=== WHAT IS NEEDED ===
According to the lecture notes on the analysis of hashing, in which table entry does hashing store key $k$?

=== SELECTED TEXT ===
\documentclass[12pt]{article}
\usepackage{html}
\latex{\usepackage{fullpage}}
\usepackage{/u/mlittman/papers/tex/newalg}
\usepackage{epsfig}
\newcommand{\ul}{\begin{itemize}}
\newcommand{\li}{\item}
\newcommand{\el}{\end{itemize}}
\renewcommand{\ni}{\noindent}
\newcommand{\href}[2]{\htmladdnormallink{#2}{#1}}
\begin{document}
\title{Analysis of Hashing (12)}
\author{Michael L. Littman}
\date{October 21st, 1997}
\maketitle
\section{REVIEW}
\subsection{Announcements}
\ni Returning exams today.
\ni Next time: stable marriage or string matching?
\subsection{Hashing Idea}
\ni Direct-address table gives us fast insertions, deletions, and
finds (store item with key $k$ in entry $T[k]$).
\ni Hashing emulates direct-address table when the table is much
smaller than the size of the universe of keys. Key $k$ is stored in
entry $T[h(k)]$.
\ni Need to cope with {\em collisions\/}: chaining (linked list), open
addressing (extended hash function and probing).
\ni Today: Analyze expected running time.
\section{ANALYSIS}
\subsection{Worst Case}
\ni Let's say we insert $n$ distinct keys into an initially empty hash
table of size $m$ and then we want to do a find. What's the running
time for the find?
\ni Load factor is $\alpha = n/m$.
\ni Worst case for chaining?
\ni Worst case for open addressing?
\subsection{Uniform-Hashing Assumption}
\ni So, clearly hashing with a bad hash function is not terribly
useful.
\ni So, let's assume we have a good one.
\ul
\li For chaining: $\Pr(h(k) = j) = 1/m$ (the probability that a key
ends up in slot $j$ is $1/m$ for all slots).
\li For open addressing: $\Pr(h'(k,i) = j) = 1/m$ (the probability
that a key ends up in slot $j$ on the $i$th probe is $1/m$ for all
slots).
\el
\subsection{Comments on the Assumption}
\ni Very odd assumption (even somewhat ill-defined).
\ni Stronger (less general, worse) than the assumption in randomized
quicksort. There, we showed that the randomization in the algorithm
made it so no particular input elicits worst-case behavior.
\ni Weaker (more general, better) than the assumption needed to show
non-randomized quicksort efficient. There, we'd need to assume that
the probability of a bad input (reversed list) was small.
\ni Here, we are putting a restriction on the {\em combination} of our
hash function and our inputs. The better our hash function is, the
less we care about the key sequence.
\subsection{Chaining Analysis}
\ni Expected number of steps to discover an item $k$ is not in the
hash table:
\ul
\li We need to look at each item in the list $T[h(k)]$.
\li Under our uniform-hashing assumption, the $h(k)$ slot looks like
all the others.

=== EXERCISE DATA ===
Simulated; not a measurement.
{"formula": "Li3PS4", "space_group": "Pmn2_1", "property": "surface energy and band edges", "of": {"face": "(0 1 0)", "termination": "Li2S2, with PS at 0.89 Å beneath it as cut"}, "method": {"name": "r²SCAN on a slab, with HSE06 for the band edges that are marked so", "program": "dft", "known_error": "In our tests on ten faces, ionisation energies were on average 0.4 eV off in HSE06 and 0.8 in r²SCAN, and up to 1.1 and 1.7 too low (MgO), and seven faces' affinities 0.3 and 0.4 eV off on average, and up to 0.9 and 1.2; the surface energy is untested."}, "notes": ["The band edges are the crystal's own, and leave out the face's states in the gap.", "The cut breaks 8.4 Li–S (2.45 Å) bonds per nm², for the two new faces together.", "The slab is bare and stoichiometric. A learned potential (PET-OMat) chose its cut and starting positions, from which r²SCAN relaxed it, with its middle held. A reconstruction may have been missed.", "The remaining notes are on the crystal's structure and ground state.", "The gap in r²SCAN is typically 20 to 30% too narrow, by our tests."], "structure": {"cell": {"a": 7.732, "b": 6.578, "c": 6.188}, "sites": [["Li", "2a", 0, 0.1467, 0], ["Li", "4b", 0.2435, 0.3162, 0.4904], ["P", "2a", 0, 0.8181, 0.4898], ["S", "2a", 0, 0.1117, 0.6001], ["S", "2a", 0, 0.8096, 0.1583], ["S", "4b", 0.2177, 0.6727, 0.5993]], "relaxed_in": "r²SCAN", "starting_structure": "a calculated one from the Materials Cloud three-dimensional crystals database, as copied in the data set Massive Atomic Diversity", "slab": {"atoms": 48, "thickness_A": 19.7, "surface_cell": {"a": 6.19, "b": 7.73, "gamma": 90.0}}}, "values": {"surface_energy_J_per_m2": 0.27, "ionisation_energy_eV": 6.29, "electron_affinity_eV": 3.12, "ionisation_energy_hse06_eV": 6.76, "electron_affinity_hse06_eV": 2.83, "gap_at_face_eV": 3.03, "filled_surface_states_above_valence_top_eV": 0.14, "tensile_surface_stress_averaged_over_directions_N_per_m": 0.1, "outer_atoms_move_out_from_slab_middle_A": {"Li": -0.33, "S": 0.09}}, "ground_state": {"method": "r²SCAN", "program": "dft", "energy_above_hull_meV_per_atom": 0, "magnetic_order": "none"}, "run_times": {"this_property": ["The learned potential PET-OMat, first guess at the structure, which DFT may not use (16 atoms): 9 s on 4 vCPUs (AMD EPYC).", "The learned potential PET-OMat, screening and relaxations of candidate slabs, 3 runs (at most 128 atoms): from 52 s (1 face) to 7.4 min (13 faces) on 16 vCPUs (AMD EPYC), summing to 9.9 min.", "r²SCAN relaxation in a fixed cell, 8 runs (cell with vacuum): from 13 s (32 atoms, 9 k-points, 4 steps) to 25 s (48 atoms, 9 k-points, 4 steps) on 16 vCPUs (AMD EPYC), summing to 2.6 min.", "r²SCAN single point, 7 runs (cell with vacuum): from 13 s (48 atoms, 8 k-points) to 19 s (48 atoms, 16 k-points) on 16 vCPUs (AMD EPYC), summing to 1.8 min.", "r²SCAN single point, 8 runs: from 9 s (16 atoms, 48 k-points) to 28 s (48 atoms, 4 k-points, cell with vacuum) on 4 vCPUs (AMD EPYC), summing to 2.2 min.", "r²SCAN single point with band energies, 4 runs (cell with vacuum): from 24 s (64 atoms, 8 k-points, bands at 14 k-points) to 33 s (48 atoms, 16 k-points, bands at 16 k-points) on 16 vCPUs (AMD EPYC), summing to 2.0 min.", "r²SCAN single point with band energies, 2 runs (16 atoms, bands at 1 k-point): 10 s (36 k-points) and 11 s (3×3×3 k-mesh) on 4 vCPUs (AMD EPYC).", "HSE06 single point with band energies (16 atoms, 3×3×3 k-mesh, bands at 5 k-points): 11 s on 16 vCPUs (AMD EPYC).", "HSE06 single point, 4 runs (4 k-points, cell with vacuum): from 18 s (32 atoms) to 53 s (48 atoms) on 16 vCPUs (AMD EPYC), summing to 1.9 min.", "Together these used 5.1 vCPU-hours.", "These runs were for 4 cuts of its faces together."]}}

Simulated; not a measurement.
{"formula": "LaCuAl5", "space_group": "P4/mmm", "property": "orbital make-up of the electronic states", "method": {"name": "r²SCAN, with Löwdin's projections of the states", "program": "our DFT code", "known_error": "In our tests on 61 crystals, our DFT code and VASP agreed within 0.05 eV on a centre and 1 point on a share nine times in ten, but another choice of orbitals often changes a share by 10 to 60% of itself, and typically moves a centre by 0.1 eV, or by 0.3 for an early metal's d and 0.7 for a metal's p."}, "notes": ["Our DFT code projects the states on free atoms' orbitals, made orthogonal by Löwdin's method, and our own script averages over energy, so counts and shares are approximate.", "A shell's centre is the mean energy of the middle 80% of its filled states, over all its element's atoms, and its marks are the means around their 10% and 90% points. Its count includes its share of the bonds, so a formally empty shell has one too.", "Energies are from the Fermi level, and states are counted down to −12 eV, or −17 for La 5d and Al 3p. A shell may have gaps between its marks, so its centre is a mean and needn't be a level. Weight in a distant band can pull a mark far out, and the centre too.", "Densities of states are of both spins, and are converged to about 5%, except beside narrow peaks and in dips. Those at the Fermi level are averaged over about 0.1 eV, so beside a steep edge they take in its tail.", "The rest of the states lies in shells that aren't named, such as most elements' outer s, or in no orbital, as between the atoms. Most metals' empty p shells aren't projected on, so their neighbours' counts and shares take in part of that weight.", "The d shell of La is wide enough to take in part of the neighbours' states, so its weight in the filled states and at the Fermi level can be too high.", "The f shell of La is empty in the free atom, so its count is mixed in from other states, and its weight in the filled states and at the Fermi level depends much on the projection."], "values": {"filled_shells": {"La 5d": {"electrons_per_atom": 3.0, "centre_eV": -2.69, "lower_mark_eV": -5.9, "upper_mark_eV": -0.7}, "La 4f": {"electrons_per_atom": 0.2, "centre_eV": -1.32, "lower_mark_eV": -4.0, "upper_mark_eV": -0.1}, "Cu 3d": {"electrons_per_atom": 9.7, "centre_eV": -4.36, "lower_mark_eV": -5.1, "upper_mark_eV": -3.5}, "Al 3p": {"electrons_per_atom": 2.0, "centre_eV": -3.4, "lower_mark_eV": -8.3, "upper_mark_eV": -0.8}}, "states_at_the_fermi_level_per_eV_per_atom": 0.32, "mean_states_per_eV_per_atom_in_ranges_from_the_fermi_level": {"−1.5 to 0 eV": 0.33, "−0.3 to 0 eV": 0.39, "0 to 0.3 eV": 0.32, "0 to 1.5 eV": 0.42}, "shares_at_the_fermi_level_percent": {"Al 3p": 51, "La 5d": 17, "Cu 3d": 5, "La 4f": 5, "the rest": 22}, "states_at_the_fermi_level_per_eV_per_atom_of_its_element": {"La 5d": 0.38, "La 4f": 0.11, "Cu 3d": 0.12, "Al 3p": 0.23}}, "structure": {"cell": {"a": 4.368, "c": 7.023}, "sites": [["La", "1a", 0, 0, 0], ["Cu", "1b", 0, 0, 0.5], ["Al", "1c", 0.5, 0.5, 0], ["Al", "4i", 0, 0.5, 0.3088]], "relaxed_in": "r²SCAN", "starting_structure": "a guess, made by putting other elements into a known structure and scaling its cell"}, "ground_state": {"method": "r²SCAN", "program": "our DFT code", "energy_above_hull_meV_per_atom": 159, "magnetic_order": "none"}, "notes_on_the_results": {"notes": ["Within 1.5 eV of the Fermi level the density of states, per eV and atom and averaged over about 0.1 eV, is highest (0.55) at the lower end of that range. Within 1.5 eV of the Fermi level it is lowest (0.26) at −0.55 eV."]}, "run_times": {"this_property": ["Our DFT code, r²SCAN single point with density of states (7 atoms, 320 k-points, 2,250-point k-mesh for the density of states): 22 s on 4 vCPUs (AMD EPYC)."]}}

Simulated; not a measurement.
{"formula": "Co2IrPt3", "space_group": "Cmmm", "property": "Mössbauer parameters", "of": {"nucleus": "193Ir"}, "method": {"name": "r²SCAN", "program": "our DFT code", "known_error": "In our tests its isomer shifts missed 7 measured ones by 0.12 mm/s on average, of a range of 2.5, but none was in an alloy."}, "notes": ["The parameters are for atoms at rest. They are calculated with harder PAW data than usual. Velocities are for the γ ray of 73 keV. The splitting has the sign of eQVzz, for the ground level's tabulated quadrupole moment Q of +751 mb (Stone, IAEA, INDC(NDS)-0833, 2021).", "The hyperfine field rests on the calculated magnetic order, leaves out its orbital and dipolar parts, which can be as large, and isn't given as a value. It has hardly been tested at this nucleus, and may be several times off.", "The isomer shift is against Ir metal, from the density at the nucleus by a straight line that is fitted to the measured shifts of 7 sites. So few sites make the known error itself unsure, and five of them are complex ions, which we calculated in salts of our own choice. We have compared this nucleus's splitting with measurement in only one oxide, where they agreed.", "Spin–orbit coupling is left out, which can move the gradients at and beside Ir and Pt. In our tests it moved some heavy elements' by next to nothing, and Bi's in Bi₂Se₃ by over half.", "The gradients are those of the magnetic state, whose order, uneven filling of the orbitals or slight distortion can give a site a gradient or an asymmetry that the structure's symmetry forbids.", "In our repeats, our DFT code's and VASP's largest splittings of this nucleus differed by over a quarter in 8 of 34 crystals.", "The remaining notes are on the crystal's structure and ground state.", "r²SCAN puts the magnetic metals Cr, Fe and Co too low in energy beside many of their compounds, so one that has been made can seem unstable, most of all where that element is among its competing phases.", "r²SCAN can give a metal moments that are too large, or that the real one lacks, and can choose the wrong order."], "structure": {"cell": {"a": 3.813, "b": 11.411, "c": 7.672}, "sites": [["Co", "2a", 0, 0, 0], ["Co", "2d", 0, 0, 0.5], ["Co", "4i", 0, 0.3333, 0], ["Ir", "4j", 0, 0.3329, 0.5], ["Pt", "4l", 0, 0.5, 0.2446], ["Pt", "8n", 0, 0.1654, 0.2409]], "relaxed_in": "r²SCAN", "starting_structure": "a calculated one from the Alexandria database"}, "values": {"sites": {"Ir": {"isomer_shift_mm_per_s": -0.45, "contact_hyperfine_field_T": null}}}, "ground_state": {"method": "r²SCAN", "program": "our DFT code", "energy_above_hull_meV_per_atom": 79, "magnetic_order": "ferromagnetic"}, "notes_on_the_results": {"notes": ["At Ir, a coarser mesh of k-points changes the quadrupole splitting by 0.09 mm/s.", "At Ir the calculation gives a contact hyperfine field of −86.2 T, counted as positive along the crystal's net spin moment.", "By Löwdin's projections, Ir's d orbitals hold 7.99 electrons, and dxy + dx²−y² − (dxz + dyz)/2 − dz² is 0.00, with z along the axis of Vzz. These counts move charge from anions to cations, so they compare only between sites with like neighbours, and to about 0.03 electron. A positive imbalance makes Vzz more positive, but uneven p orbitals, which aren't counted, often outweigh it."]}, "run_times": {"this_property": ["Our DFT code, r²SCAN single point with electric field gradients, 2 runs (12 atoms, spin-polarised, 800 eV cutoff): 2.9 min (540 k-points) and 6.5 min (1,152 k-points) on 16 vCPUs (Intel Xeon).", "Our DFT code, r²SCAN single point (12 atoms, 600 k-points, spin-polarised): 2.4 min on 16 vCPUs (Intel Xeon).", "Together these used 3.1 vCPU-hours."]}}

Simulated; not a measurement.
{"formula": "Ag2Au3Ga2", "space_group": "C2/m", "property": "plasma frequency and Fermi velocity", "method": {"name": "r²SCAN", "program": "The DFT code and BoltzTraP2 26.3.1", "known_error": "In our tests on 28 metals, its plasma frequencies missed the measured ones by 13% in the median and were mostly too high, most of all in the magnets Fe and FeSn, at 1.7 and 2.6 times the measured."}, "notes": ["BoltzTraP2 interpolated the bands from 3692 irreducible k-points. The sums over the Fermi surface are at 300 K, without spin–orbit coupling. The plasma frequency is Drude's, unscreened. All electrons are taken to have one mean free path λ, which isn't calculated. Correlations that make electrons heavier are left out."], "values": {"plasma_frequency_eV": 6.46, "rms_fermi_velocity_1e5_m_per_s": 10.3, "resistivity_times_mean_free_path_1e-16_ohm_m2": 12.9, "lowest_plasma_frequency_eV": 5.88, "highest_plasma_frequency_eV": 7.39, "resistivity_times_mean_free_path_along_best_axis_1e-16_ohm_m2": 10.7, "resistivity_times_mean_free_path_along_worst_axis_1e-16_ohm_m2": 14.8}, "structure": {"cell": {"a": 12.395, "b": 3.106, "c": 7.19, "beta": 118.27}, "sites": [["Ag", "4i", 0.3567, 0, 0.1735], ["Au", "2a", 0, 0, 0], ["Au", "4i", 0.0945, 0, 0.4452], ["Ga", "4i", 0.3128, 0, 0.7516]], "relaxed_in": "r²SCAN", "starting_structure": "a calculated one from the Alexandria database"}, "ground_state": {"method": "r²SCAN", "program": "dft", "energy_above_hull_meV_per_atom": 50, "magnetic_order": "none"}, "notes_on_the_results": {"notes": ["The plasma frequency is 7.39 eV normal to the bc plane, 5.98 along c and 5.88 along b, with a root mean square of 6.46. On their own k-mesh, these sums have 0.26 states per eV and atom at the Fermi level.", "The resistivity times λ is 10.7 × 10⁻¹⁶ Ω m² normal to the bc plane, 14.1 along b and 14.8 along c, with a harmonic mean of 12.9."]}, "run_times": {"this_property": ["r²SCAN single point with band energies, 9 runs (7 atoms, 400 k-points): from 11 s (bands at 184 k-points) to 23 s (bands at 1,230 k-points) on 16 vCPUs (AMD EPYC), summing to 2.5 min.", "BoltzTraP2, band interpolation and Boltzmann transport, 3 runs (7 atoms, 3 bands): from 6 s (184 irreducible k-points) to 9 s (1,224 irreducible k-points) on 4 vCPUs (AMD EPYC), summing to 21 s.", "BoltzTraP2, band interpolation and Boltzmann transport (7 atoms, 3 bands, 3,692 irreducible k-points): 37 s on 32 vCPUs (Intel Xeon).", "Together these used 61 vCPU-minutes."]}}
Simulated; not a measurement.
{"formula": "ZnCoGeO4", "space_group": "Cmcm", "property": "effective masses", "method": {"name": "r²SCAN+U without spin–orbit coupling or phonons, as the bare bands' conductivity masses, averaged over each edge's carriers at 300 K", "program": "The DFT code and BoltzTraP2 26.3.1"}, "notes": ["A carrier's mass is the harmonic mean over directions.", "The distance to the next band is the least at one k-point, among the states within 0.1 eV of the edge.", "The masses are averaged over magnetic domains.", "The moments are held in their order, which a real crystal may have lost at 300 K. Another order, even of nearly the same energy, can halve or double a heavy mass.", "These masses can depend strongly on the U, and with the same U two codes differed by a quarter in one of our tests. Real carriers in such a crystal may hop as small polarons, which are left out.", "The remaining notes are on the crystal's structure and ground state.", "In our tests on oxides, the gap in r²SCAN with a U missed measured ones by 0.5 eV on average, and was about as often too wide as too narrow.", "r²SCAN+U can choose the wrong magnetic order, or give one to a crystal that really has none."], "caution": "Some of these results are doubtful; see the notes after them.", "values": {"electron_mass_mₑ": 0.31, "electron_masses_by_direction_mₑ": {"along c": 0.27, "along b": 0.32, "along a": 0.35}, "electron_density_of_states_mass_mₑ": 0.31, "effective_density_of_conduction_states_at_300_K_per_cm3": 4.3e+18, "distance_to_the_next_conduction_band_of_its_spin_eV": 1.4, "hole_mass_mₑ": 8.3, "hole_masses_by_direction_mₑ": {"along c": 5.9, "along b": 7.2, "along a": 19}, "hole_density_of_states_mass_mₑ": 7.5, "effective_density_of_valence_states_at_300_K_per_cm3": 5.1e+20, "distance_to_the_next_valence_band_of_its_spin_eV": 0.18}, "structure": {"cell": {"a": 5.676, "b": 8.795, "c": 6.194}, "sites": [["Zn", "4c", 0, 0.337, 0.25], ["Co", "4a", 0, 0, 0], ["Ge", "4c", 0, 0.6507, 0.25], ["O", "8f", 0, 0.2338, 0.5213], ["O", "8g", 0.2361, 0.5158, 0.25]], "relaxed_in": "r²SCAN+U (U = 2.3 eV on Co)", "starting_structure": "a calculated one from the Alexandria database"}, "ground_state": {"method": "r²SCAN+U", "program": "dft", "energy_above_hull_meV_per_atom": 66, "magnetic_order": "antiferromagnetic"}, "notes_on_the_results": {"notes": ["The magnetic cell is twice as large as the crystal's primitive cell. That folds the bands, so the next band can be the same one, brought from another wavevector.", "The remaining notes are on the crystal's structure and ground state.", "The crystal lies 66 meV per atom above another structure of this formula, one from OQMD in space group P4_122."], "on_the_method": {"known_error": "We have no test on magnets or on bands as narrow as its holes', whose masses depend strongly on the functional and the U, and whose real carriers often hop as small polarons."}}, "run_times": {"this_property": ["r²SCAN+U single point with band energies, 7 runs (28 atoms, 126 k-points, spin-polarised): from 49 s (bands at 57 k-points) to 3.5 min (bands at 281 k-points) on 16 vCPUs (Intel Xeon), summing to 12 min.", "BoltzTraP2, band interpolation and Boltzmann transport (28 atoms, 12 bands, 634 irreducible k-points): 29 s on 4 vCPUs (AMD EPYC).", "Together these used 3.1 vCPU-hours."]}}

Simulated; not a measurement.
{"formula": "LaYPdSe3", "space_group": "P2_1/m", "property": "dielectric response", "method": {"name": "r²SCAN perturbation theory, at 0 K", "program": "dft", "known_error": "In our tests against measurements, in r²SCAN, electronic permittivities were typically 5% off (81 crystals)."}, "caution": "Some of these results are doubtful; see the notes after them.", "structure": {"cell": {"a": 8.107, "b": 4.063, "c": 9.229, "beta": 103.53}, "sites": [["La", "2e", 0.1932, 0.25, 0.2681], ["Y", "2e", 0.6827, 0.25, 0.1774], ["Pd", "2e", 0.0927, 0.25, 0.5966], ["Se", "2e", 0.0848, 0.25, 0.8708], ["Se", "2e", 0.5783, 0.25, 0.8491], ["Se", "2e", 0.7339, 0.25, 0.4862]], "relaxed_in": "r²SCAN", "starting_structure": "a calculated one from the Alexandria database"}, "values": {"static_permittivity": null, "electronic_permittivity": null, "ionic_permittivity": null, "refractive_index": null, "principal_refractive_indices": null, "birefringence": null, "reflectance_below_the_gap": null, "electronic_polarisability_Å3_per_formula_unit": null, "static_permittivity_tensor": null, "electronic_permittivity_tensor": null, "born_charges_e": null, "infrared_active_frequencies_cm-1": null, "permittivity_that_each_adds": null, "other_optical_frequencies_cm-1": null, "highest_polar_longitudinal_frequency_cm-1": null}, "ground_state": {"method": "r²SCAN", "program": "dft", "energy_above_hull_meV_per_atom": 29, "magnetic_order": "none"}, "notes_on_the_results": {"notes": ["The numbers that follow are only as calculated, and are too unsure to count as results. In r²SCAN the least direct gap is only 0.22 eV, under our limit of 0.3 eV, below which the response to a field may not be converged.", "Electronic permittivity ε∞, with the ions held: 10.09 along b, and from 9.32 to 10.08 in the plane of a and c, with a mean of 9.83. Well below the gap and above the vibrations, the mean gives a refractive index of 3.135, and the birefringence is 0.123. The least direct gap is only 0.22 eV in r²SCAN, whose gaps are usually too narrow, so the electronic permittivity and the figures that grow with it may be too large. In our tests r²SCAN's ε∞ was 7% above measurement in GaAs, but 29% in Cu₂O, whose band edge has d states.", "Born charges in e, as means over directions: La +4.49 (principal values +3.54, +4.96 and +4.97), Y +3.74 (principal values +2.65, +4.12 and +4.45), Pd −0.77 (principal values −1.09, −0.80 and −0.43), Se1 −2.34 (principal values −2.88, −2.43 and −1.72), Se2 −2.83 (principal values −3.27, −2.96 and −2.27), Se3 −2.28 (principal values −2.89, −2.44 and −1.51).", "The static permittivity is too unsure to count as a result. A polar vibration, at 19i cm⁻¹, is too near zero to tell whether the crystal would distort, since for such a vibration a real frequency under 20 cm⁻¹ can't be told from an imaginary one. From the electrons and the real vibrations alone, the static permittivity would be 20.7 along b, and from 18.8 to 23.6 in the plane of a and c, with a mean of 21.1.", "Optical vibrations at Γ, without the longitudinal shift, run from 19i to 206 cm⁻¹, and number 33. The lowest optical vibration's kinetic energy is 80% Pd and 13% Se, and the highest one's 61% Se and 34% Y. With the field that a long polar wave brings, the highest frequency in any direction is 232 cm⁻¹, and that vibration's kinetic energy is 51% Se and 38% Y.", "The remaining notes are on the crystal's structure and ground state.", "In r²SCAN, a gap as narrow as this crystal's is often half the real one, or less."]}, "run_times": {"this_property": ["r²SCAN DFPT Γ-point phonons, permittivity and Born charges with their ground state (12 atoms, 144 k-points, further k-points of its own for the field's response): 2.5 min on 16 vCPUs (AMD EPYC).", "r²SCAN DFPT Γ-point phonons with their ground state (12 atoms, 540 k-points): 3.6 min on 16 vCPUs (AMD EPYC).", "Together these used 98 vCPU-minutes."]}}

=== ANSWER TO THIS PROBLEM ===
Entry $T[h(k)]$.